Without slates being forced to nominate people for every spot, it’s quite likely less people will run for these spots — particularly the numerous Director-at-Large positions. 

Competition, it turns out, is a good and bad thing. In years of low competition — like when only one slate ran against independent candidates in 2018 — vote turnout suffered, hovering just above 11 per cent.

This is clear, too, when looking at the level of engagement in elections for other student representative roles on the university level. For the positions on the UVic Senate and Board of Governors, candidates often run unopposed or seats are left vacant.

These opportunities for students to have input on how their university and student society is run shouldn’t go unfilled or unchallenged. The next elected student representatives will be responsible for so much — they decide how student fees are spent, which campaigns to support, and ensure student services like the Health and Dental Plan are well-run and affordable.

Someone has to hold the university — and the UVSS itself — accountable and make sure the interests of all students on campus are being taken into consideration. Somebody aside from the Martlet, that is. 

While the flood of UVSS election advertisements and posters on campus can be overwhelming, especially if it’s your first year at UVic, it’s important to vote and pay attention to the election results. Typically, only about 15 per cent of students will actually vote in the UVSS elections — leaving the fate of $15.5 million in student fees up to only about 3 000 students. 

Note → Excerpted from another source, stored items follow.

Mn2Pt3Si2 (Pbam)

The starting structure is that of Sc2Pt3Si2 (Pbam), with Sc replaced by Mn.

VASP relaxed the atoms and the lattice in PBE, with PBE PAW potentials (Si, Mn_pv, Pt), a 520 eV cutoff, Gaussian smearing of 0.1 eV and 4×3×7 k-points along the computed cell's own vectors. The spins are collinear and spin–orbit coupling is left out, so no moment has an orbital part. An atom's moment is the part within a sphere round it, so the atoms' moments needn't add up to the cell's. In a test, such moments on V to Ni lay typically 0.2 to 0.4 μB from measured ordered moments. In a test, a search of spin orders like the one below ended with antiparallel spins for three in four known antiferromagnets, and with parallel ones for seven in eight ferromagnets.

Computing times, on virtual CPUs of a shared Intel Xeon server
Method | k-points | Work | Runs | Total CPU time
PBE (VASP) | 4×3×7 | 1 cell of 14 atoms, relaxed | 6 | 4.6 h
A total includes any relaxation, mostly from another method's geometry, and further runs for band edges, spin states, other properties or references, whose cells and meshes can differ.

The PBE formation energy is against the pure elements, each relaxed by the same method, and has no fitted corrections. In a test on known compounds, such values lay typically 0.05 eV per atom from measured enthalpies, and over 0.18 in one case of ten. It doesn't show whether the crystal is stable against other compounds.

Property | Method and value
Net spin moment of the 14-atom cell | PBE gives 15.91 μB
Formation energy | PBE gives −0.464 eV/atom
Volume | PBE gives 15.16 Å³ per atom

In PBE the state given has parallel spins, and no gap or one of under 0.1 eV. Its spins started with sizes of 4 μB on Mn. The crystal was first relaxed from a start with parallel spins, and two other patterns of signs were then tried at that geometry. The first state is the one given. The nearest other had antiparallel spins that cancel, and lay 42 meV per atom of Mn above it. An order that wasn't tried may lie lower. The relaxation kept the symmetry of the atoms and their starting spins. Any distortions of under 0.02 Å were then averaged out.

The crystal is orthorhombic, Pbam (No. 55), with a = 6.225 Å, b = 8.640 Å, c = 3.946 Å. These and the sites are of the conventional cell, and the computed one has 14 atoms.

Element | Site | Position | Spin moment in PBE (μB)
Si | 4h | 0.0759, 0.1611, 1/2 | −0.05
Mn | 4g | 0.3951, 0.1657, 0 | 3.78
Pt | 4h | 0.1909, 0.4169, 1/2 | 0.09
Pt | 2a | 0, 0, 0 | 0.09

If you’ve never thought of running or have no formal experience in politics or board governance, you might still be perfect for the UVSS. Take it from us — we’ve watched many new board members come in utterly clueless about governance and still manage to institute positive changes for students by the end of their term. 

It’s important that the UVSS board continues to represent the differing opinions of the student body and to do so, it needs you — to vote, or run, and above all pay attention.